The specifications for the LEGO car factory were set by CEA, and we agreed on some adjustments in order to make a robust compact and modular LEGO MINDSTORMS model.
The little LEGO car built by the factory is an adaptation of LEGO Movie Emmet’s car featured in the LEGO set 70818. I had to redesign it so that each subcomponent (especially the front part) could stay together alone in a robust way, and be easily assembled on the chassis.
Each car has a custom-printed plaque showing CEA Tech Logo. Each minifigure has a printed torso showing Papyrus and CEA tech logos. The custom-printed LEGO parts were provided by Print-a-Brick, which I strongly recommend for the quality of the digital printing and the speed of the service.
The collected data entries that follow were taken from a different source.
Computed values

a-SiO₂ slab with 4.1 surface OH per nm², reaction O-[C3H9Si]* + MoO2Cl2 → O-MoOCl2(O[C3H9Si])* at a full inhibitor layer of (diethylamino)trimethylsilane (bound by SiMe3(NEt2) + H* → SiC3H9* + C4H11N; 2.8 per nm²), surface cell area 1.45 nm², p = 10 Pa | transition-state theory on optB88-vdW//r2SCAN+rVV10 (remark: not checked against measurements; one patch of a glass that a learned potential made; the slab has a lower form; with estimated vibrations) | log10 of the rate constant from the adsorbed state in s⁻¹ at 400 °C: 0.4
β-Si₃N₄(0001) slab carrying 6.0 OH and 6.0 NH surface groups per nm², reaction O-[C3H9Si]* + HfCl4 → O-HfCl3* + [C3H9Si]Cl at a full inhibitor layer of (dimethylamino)trimethylsilane (bound by SiMe3(NMe2) + H* → SiC3H9* + C2H7N; 2.0 per nm²), less one molecule per cell,, surface cell area 1.50 nm², p = 10 Pa | transition-state theory on ωB97M-V//r2SCAN+rVV10 (remark: not checked against measurements; the slab has a lower form; with estimated vibrations) | log10 of the rate constant from the adsorbed state in s⁻¹ at 250 °C: -18.2
a-Al₂O₃ slab with 7.2 surface OH per nm², reaction O-[C3H9Si]* + MoOF4 → O-MoOF3* + [C3H9Si]F at a full inhibitor layer of (dimethylamino)trimethylsilane (bound by SiMe3(NMe2) + H* → SiC3H9* + C2H7N; 2.7 per nm²), surface cell area 1.11 nm², p = 10 Pa | transition-state theory on rev-vdW-DF2//r2SCAN+rVV10 (remark: not checked against measurements; an unconfirmed saddle; one patch of a glass that a learned potential made; the slab has a lower form; with estimated vibrations) | log10 of the rate constant from the adsorbed state in s⁻¹ at 400 °C: 4.7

orthorhombic ordered Mg0.5Cd0.5Se0.5S0.5 (space group Pmm2), (001) in-plane biaxial strain of -2.25%
functional: r2SCAN
elastic strain energy: 9.577 meV/atom
average in-plane stress (σxx + σyy)/2 (tensile > 0): -3.425 GPa

Ba2AuCu (space group R3m), +1.2% uniaxial strain along [1-100]
functional: HSE06
mean density of states in a window of roughly ±0.2 eV centred on EF: 0.498 states/eV per atom
average electron speed at the Fermi level: 3.949 10⁵ m/s
elastic strain energy: 0.585 meV/atom
uniaxial stress (tension positive): 0.416 GPa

DFT results

InGa2BSb4 (P3m1) / DFT (PBE) / formation energy 0.2 eV per atom
ordered AlP0.75As0.25 (Amm2) / PET-OMAD-S+D3(BJ) (machine-learned potential) / formation energy -0.5 eV per atom
PtPdGeSi (Cc) / DFT (PBEsol) / formation energy -0.6 eV per atom
Al4B4P5As3 (P3m1) / DFT (r2SCAN) (remark: doubtful: it includes the strain energy of another functional's geometry) / formation energy -0.2 eV per atom
CrNb3C2N2 (P-6m2) / DFT (PBE) (remark: not the ground state) / formation energy -0.5 eV per atom
Li3InGa2S6, two-dimensional crystal / DFT (PBEsol) / formation energy -0.8 eV per atom
ScBa2BiO6 (P4/mmm) / MACE-MPA-0 (machine-learned potential) / formation energy -2.5 eV per atom
GeSe2 (Pa-3) / rev-vdW-DF2 / formation energy -0.1 eV per atom [observed: GeSe2 (P21/c): formation enthalpy = -102 kJ/mol (by combustion calorimetry in fluorine)]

All the four modules of the LEGO car factory share the same design, and can be snapped together easily just like the LEGO CREATOR modular buildings. Each module features a 4-degrees-of-freedom (DOF) manipulator robot arm, a gravity rack for the parts, a conveyor and a “welding station”, which actually is a press that assembles the car subparts onto each other. The first module (the master) just
picks the car chassis from the gravity racks (featuring a mechanical stop), and places it on the conveyor, thus it does not need the press. The 4DOF robot arm is a redesign of my old manipulator robot
featured in my NXT industrial plant model, realized for Elettric80.
I programmed the LEGO car factory in EV3Basic, a textual programming language based on Microsoft SmallBasic with a specific extension for the LEGO MINDSTORMS EV3. At the time of development, EV3Basic was the only textual programming language for LEGO MINDSTORMS EV3 that supported Bluetooth communication, and allowed quick programming via USB, without having to deal with firmware replacement, cumbersome wi-fi based communcation, and long compiling time.
The factory is one of the physical test models for the programming language Papyrus, that is currently being developed at CEA-LIST.